» **PROBLEM TO WORK ON**: Check each line of the records below and collect those holding "Cmmm".

[Entries taken from a collection]
++++++

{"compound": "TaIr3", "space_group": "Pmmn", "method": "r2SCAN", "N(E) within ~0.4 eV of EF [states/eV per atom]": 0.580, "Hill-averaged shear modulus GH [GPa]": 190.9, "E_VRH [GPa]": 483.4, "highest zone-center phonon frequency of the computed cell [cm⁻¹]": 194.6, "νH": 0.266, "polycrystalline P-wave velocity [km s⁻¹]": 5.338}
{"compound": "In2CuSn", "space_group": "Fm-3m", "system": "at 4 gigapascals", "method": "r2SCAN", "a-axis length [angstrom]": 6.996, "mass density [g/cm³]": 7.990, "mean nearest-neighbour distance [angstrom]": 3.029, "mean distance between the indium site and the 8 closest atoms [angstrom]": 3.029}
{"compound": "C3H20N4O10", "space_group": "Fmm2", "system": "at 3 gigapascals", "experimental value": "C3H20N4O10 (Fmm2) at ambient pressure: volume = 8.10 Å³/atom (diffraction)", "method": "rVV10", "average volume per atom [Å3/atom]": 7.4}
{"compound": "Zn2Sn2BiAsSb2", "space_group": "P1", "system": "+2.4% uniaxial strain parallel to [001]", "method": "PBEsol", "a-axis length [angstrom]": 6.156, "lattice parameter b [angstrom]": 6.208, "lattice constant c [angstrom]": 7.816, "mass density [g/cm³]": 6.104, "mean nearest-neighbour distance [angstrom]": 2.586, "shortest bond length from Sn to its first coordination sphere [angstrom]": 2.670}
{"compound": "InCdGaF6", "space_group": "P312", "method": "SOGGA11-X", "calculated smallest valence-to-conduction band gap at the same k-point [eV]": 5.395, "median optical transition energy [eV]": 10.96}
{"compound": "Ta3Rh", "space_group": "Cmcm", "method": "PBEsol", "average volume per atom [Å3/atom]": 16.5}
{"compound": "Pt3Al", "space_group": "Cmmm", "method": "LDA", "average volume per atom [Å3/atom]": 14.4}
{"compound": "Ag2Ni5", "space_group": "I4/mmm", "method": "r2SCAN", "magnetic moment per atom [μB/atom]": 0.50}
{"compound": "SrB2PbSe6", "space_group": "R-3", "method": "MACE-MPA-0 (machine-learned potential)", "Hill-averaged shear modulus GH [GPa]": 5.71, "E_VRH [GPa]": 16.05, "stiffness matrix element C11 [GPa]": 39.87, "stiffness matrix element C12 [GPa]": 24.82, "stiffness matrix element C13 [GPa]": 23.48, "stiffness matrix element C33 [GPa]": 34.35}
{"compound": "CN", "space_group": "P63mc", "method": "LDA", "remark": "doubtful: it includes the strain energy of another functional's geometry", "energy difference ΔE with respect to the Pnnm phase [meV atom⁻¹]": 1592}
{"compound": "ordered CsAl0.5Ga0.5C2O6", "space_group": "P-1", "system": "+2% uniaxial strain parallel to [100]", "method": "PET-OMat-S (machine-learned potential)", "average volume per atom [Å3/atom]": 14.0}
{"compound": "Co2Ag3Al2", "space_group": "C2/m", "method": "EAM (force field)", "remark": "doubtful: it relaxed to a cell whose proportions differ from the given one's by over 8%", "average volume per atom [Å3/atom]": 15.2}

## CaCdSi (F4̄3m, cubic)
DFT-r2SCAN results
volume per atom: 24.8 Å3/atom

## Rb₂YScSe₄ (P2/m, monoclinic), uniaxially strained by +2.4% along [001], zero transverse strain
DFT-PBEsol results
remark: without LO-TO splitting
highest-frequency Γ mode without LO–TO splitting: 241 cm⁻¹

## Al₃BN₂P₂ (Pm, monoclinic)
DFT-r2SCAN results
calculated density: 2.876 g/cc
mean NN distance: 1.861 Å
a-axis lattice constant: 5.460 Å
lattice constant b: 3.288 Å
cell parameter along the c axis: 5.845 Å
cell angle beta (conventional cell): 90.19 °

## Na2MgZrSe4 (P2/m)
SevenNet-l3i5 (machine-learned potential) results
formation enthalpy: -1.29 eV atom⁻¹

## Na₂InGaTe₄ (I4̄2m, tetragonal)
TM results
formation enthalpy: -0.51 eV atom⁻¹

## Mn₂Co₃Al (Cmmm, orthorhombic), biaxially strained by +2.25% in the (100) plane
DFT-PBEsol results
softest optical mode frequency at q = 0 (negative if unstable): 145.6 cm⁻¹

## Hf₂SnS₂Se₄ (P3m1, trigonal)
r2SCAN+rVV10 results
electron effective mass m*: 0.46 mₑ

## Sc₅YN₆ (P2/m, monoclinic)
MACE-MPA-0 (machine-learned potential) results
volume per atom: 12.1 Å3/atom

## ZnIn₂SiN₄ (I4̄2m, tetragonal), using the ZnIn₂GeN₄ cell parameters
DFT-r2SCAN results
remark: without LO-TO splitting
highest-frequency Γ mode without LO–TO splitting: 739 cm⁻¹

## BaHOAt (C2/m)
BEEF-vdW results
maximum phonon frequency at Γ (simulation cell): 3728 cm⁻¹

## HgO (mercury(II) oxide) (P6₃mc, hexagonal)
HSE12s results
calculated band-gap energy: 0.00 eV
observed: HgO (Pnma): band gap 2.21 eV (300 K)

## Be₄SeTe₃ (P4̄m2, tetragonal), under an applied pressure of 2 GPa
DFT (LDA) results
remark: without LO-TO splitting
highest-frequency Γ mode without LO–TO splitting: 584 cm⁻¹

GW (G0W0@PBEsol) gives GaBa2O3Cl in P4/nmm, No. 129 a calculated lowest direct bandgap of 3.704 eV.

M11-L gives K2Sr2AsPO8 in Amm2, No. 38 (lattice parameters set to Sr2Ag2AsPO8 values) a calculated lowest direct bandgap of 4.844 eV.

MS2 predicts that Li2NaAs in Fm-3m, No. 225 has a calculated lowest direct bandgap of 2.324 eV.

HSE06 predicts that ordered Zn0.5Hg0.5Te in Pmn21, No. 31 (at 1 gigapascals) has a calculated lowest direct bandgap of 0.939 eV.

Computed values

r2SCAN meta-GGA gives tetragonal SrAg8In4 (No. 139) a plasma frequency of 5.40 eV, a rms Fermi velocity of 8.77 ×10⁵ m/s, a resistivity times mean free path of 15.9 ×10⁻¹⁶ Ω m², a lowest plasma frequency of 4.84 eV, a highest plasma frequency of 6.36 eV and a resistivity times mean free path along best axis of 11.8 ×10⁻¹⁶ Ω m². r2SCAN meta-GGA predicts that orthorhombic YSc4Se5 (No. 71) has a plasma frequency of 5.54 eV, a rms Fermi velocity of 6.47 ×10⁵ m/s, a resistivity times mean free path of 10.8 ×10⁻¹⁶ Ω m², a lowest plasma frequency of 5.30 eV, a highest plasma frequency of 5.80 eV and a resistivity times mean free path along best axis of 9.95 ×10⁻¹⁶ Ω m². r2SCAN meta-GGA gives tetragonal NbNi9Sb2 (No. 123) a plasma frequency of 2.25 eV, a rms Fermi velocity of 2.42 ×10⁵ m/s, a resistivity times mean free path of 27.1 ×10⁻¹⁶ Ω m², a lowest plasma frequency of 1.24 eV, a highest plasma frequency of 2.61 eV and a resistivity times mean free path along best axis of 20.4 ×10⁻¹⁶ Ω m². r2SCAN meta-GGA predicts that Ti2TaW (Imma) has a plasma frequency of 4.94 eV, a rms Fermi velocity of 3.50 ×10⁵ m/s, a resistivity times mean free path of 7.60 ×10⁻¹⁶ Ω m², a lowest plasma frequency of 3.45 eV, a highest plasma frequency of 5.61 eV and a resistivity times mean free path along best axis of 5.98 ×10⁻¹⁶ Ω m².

++++++

» **RESPONSE BELOW**:
{"compound": "Pt3Al", "space_group": "Cmmm", "method": "LDA", "average volume per atom [Å3/atom]": 14.4}
## Mn₂Co₃Al (Cmmm, orthorhombic), biaxially strained by +2.25% in the (100) plane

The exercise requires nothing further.